» **EXERCISE DIRECTIONS**: Among the entries below, find all lines that include "free" and copy them.

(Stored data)
------------------------------------------------

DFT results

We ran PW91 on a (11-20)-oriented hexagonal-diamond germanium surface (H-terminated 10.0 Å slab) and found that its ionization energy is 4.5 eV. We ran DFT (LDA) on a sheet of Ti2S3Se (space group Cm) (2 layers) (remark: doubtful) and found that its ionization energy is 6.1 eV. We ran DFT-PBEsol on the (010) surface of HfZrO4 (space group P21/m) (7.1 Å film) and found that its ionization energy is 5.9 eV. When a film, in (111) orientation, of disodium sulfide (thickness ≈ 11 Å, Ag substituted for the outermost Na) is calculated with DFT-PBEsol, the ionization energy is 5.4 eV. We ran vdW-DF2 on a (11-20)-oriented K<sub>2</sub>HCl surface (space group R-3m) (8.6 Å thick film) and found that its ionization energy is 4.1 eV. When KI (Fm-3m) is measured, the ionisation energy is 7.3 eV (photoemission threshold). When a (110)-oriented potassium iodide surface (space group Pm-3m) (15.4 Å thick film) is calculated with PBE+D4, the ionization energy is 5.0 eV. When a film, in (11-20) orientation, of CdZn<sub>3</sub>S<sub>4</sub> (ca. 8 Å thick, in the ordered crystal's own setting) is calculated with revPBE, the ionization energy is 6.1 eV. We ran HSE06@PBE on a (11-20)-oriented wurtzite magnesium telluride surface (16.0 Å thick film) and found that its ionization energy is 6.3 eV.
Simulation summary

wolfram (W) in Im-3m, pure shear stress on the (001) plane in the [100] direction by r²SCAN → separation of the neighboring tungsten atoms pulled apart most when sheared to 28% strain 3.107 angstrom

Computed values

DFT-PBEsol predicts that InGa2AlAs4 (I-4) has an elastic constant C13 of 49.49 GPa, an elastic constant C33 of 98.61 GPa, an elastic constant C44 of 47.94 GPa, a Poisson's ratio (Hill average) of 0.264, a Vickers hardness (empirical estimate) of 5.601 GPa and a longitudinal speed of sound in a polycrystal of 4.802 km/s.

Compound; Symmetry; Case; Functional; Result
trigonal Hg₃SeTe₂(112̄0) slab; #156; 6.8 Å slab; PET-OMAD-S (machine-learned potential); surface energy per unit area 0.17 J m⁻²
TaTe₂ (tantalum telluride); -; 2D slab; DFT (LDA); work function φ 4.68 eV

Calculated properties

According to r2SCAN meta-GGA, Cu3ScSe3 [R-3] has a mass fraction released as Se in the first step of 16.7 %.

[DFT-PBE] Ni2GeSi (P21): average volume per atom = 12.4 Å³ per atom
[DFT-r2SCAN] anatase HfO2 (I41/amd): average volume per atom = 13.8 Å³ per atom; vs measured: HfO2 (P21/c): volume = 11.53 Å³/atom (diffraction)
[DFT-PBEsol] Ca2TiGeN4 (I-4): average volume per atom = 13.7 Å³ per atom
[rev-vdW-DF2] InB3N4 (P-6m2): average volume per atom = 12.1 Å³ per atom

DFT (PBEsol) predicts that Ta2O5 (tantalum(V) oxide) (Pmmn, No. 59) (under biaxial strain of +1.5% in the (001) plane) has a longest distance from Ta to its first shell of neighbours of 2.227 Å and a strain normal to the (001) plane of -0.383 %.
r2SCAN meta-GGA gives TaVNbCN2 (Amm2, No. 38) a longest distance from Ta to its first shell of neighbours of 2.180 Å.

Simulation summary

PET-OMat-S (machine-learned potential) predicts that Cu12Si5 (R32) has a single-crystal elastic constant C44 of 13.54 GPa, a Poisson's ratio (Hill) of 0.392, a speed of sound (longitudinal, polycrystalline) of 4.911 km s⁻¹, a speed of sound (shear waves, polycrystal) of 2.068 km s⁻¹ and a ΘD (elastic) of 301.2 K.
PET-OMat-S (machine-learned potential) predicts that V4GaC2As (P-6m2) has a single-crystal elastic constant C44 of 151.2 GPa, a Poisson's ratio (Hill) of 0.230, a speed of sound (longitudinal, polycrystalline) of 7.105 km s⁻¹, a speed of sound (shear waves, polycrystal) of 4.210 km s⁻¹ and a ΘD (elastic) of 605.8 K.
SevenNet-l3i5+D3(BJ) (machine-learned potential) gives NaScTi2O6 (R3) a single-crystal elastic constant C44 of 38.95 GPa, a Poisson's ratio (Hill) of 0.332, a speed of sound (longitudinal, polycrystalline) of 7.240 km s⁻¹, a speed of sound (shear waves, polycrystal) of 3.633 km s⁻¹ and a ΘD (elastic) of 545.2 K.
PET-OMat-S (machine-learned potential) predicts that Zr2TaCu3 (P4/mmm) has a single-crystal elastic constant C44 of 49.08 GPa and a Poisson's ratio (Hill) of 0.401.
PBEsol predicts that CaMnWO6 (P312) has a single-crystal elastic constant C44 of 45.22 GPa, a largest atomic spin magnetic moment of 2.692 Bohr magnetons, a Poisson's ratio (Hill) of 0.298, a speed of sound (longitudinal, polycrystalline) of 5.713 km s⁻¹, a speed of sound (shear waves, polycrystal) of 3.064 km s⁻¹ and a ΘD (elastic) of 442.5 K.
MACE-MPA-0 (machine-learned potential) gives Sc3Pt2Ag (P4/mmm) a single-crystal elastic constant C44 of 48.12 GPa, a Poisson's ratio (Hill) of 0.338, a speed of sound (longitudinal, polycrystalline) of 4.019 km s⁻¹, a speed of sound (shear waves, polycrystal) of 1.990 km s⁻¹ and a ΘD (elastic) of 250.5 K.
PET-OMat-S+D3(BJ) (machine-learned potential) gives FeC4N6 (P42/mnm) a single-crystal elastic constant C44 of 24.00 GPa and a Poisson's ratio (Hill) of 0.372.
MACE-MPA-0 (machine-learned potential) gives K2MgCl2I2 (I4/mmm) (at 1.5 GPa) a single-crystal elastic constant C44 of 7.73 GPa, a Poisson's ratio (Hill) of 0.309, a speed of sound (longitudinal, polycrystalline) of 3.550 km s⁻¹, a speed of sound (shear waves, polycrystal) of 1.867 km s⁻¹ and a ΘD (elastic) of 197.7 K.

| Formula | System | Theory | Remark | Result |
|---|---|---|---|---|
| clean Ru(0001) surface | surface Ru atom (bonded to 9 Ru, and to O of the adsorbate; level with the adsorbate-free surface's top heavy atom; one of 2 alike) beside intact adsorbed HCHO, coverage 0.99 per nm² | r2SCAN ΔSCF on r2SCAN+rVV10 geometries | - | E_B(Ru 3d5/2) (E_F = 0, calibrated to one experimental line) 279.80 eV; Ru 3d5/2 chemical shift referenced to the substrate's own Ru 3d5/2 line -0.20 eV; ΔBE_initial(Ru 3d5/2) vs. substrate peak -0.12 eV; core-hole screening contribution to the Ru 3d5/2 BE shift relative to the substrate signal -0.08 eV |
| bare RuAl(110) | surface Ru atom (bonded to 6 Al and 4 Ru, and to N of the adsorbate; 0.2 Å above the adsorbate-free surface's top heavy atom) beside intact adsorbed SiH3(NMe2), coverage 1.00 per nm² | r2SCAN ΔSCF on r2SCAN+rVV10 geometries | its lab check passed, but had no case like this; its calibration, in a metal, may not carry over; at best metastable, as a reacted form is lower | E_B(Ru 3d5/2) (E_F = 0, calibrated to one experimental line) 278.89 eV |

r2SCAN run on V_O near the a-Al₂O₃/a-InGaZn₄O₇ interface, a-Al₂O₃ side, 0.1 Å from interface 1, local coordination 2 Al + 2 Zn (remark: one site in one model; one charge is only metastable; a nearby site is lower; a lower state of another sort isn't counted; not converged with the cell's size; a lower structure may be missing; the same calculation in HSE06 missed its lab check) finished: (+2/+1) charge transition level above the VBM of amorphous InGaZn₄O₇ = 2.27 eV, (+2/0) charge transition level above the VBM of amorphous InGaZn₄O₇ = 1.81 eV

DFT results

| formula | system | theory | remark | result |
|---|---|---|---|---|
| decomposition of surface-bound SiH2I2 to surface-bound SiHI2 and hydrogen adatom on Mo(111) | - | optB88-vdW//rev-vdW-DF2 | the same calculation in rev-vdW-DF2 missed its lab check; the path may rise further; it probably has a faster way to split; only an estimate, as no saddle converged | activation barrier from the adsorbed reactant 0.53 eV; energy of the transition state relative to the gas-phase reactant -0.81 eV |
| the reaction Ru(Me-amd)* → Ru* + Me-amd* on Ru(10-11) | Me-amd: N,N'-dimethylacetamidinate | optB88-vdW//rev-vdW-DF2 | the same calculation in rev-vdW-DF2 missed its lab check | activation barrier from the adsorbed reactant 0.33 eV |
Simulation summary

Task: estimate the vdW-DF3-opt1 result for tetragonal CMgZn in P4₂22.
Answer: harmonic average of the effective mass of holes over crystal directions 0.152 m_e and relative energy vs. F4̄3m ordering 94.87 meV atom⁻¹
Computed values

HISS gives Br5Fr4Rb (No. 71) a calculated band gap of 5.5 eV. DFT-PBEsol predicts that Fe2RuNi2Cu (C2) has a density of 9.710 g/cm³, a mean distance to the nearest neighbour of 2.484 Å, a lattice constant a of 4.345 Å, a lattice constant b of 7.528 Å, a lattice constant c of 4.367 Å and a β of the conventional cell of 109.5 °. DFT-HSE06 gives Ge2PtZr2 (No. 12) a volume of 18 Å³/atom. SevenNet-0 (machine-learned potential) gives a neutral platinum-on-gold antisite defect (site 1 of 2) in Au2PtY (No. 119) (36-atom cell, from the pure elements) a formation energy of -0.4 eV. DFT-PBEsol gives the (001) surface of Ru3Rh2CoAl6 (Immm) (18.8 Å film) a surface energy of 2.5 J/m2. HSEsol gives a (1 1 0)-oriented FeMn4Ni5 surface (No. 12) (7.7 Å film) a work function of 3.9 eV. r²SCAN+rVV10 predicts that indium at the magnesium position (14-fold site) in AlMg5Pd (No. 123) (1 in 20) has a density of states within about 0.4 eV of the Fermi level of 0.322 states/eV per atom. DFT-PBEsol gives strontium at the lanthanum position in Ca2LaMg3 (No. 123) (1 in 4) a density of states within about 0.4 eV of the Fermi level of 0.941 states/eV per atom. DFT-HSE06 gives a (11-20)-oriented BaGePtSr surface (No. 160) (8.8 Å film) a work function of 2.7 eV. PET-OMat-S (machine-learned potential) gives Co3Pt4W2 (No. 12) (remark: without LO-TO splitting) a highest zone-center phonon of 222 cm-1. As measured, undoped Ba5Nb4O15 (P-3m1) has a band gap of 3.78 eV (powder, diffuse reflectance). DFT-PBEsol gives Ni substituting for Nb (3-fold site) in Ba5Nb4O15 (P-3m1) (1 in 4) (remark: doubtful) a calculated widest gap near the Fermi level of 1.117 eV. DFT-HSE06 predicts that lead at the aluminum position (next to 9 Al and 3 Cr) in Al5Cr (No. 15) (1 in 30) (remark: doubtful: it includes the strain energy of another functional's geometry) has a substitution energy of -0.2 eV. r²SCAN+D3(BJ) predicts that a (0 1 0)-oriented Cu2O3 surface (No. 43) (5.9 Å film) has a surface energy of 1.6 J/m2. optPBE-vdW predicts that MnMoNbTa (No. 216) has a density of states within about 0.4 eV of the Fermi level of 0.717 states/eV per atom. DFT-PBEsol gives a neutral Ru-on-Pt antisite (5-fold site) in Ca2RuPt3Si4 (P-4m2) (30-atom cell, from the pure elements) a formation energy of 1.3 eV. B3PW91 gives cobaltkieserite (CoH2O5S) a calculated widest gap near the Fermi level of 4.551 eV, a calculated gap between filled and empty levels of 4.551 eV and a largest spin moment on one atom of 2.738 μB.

------------------------------------------------

» **WRITTEN REPLY**:
| clean Ru(0001) surface | surface Ru atom (bonded to 9 Ru, and to O of the adsorbate; level with the adsorbate-free surface's top heavy atom; one of 2 alike) beside intact adsorbed HCHO, coverage 0.99 per nm² | r2SCAN ΔSCF on r2SCAN+rVV10 geometries | - | E_B(Ru 3d5/2) (E_F = 0, calibrated to one experimental line) 279.80 eV; Ru 3d5/2 chemical shift referenced to the substrate's own Ru 3d5/2 line -0.20 eV; ΔBE_initial(Ru 3d5/2) vs. substrate peak -0.12 eV; core-hole screening contribution to the Ru 3d5/2 BE shift relative to the substrate signal -0.08 eV |
| bare RuAl(110) | surface Ru atom (bonded to 6 Al and 4 Ru, and to N of the adsorbate; 0.2 Å above the adsorbate-free surface's top heavy atom) beside intact adsorbed SiH3(NMe2), coverage 1.00 per nm² | r2SCAN ΔSCF on r2SCAN+rVV10 geometries | its lab check passed, but had no case like this; its calibration, in a metal, may not carry over; at best metastable, as a reacted form is lower | E_B(Ru 3d5/2) (E_F = 0, calibrated to one experimental line) 278.89 eV |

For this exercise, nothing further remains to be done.